As we approach the midpoint of 2025, the geopolitical, economic and financial market landscape has undergone seismic shifts, with potentially far-reaching implications for investors. In this article, we focus on some of these changes and suggest how investors can chart a course through these shifts.
The Three ‘T’s
Trump, tariffs, turmoil. If we only had three words to sum up the first five months of 2025, these would do a pretty good job. Trump’s whirlwind of tariff announcements since his inauguration in January have been an almost constant feature on newsreels. Since ‘Liberation Day’ on 2nd April, when Trump stunned the world from the quaint setting of the White House Rose Garden, the average global tariff rate has been in a state of flux.
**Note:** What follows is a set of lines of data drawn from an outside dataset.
Computed values

| crystal | symmetry | case | functional | result |
|---|---|---|---|---|
| trigonal RhSrRbF₆ | P312, #149 | - | r2SCAN | density 4.168 g/cm^3; average nearest-neighbor distance 2.123 Å; unit-cell parameter a 5.967 Å; lattice parameter c 5.039 Å; mean Rb-site bond distance (CN = 6) 2.623 Å |
| MgZn2SSe2 | Cm | - | r2SCAN+D3(BJ)-ATM | enthalpy of formation -1.09 eV per atom |
| ZrAs2O6F2 | P-3m1 | - | HSE06+D3 | lowest zone-center optical phonon frequency (negative if imaginary) -30.68 cm^-1 |
| tetragonal ZnIr₂V | P4/mmm, #123 | -2% biaxial strain in the (001) plane | OFR2 | mean density of states in a window of roughly ±0.2 eV centred on EF 0.781 states/eV per atom; average Fermi velocity 4.894 10⁵ m/s; strain energy per atom 9.340 meV/atom; mean biaxial stress (tension positive) -5.358 GPa |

Rather than list all the tariff announcements thus far (which would instantly go out of date anyway), what we can say with confidence is that the average global tariff rate is, and will continue to be, higher than it was at the start of 2025. Tariffs are essentially a tax on consumption, and so the expectation is that consumption will slow as a result, supply chains will gum up, trade activity will slow, and eventually the economy will too. These are the first order effects.
The second order effects stem from the uncertainty that these sporadic and disjointed announcements cause. We are hearing from more and more businesses that they are putting off hiring and investment decisions as it is impossible to make long term business forecasts in this environment. US business and consumer sentiment surveys have fallen off a cliff [1]. Even if some or all of the announced tariffs were rolled back, it is likely the uncertainty has already done enough damage to sentiment, and unless businesses indicate they will start investing again, and the economic data holds up, it is likely there will be a slowdown in the months to come.